Maximum Mean Discrepancy

Maximum Mean Discrepancy (MMD) Drift Detection is a kernel-based method for comparing two distributions by calculating the distance between their mean embeddings in a reproducing kernel Hilbert space (RKHS). The MMD test statistic is defined as:

\[ \textrm{MMD}(F, p, q) = || \mu_{p} - \mu_{q} ||^2_{F} \]

where \(\mu_{p}\) and \(\mu_{q}\) are the mean embeddings of distributions p and q in the RKHS. The MMD test is particularly useful for detecting complex, multivariate distributional differences. Unbiased estimates of \(\textrm{MMD}^2\) can be obtained using the kernel trick, and a permutation test is used to obtain the p-value.

A common choice for the kernel is the radial basis function (RBF) kernel, though other kernels can be used depending on the application.

## Your goal
Using the text on Maximum Mean Discrepancy, decide whether it agrees with each of these statements. Reply yes or no for each one, and quote the words of the text that decide it.
(a) The MMD test is especially suited to finding complex differences between multivariate distributions.
(b) The p-value is obtained through a permutation test.
(c) The radial basis function kernel is the only kernel that can be used.

## Records
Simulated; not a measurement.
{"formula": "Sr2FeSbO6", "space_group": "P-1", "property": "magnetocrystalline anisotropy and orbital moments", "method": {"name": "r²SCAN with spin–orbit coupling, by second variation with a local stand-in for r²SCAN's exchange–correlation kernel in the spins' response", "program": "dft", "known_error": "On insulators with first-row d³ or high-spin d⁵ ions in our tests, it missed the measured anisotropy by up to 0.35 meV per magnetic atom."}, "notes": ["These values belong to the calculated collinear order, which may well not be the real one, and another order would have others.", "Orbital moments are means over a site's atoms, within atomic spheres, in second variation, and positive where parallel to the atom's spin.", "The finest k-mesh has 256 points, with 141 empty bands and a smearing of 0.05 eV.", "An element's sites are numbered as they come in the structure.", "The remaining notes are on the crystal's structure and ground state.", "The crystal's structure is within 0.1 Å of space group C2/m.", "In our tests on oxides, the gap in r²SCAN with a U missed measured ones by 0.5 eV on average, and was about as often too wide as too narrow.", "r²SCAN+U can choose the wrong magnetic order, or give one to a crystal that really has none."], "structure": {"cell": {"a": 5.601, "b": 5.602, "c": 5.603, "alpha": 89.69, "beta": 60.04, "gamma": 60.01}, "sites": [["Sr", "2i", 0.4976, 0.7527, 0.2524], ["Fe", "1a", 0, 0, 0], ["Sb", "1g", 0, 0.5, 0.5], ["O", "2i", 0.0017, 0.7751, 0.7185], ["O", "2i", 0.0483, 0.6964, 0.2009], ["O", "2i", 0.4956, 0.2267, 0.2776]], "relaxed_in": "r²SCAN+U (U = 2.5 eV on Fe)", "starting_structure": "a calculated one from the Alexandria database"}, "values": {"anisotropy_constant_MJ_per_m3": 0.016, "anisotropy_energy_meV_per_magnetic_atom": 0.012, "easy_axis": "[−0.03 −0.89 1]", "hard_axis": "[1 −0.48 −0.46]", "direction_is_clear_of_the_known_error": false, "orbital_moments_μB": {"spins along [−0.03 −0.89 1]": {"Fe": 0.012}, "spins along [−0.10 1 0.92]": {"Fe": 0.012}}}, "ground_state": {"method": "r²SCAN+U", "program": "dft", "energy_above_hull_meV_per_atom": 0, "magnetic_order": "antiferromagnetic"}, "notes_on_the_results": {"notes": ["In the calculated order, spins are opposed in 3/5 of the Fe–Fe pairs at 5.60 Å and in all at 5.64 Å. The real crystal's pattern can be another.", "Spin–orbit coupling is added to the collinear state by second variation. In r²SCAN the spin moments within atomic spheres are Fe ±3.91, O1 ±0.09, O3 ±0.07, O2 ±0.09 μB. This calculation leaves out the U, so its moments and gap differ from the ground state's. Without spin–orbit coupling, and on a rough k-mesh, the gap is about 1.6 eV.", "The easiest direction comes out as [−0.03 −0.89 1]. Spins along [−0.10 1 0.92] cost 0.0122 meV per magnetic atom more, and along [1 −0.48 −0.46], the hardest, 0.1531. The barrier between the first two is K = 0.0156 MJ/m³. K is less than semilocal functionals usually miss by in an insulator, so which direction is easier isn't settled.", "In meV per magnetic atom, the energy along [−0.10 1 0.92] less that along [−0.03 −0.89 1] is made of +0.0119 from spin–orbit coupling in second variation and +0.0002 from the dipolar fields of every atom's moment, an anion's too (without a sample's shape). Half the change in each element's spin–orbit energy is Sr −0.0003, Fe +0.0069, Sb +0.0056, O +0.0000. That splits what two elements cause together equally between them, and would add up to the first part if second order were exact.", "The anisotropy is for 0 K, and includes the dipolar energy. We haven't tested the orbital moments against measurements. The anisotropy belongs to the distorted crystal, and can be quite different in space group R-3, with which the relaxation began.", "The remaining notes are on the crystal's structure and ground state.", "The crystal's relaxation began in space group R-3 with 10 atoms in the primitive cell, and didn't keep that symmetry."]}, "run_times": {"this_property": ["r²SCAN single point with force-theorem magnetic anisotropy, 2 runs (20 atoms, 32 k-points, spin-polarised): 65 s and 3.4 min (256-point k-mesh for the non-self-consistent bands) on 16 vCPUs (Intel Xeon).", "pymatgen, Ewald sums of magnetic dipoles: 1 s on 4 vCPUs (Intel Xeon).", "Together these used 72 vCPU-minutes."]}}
--
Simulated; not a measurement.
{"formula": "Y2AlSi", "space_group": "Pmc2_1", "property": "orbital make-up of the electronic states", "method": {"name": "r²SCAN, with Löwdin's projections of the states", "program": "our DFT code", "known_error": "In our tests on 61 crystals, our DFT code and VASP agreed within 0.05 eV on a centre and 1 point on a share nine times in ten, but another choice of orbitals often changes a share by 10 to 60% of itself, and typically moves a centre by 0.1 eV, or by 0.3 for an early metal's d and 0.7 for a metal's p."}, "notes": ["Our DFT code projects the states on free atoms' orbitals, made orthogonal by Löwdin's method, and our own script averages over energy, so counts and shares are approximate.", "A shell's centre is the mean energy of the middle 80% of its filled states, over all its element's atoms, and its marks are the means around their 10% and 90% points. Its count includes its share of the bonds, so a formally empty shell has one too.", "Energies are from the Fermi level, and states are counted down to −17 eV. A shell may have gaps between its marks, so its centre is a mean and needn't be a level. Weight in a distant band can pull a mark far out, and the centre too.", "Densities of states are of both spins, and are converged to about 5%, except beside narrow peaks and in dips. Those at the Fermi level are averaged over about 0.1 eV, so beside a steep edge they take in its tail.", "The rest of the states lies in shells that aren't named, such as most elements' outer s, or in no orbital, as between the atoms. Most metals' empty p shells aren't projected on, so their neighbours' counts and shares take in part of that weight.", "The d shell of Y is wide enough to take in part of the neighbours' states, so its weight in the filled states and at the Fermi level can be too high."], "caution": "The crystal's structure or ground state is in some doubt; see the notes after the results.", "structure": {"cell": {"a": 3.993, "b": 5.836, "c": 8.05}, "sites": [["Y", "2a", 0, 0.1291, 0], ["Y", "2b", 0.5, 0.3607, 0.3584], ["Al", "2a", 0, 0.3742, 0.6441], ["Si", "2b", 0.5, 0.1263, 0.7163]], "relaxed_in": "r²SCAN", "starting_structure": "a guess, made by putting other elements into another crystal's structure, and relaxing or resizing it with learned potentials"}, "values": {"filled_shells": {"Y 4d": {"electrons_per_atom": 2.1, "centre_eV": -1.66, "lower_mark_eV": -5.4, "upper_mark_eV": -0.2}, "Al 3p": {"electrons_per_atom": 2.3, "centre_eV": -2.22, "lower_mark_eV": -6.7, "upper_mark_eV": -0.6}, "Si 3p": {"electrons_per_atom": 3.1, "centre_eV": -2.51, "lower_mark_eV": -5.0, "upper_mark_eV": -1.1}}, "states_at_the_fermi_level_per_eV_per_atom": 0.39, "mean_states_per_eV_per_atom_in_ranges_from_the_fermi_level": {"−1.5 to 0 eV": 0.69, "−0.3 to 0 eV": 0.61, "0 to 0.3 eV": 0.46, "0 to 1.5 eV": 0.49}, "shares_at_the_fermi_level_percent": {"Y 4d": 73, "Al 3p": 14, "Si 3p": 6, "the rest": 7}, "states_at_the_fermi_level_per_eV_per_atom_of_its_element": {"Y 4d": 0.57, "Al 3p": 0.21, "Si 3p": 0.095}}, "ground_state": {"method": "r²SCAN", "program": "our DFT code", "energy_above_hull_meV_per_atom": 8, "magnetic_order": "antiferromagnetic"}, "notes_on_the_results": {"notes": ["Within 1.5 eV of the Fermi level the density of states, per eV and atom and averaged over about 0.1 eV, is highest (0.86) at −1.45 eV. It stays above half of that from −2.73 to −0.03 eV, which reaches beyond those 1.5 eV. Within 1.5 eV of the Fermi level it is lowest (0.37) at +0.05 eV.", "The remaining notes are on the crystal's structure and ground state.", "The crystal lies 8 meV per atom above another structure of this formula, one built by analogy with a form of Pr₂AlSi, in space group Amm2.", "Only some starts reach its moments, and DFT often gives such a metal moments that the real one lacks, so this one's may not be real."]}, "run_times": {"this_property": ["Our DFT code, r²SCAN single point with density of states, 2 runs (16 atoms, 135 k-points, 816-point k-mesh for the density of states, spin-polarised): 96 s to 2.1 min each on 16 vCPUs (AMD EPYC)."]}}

## Output of the task
(a) Yes: "The MMD test is particularly useful for detecting complex, multivariate distributional differences."
(b) Yes: "a permutation test is used to obtain the p-value"
(c) No: "other kernels can be used depending on the application"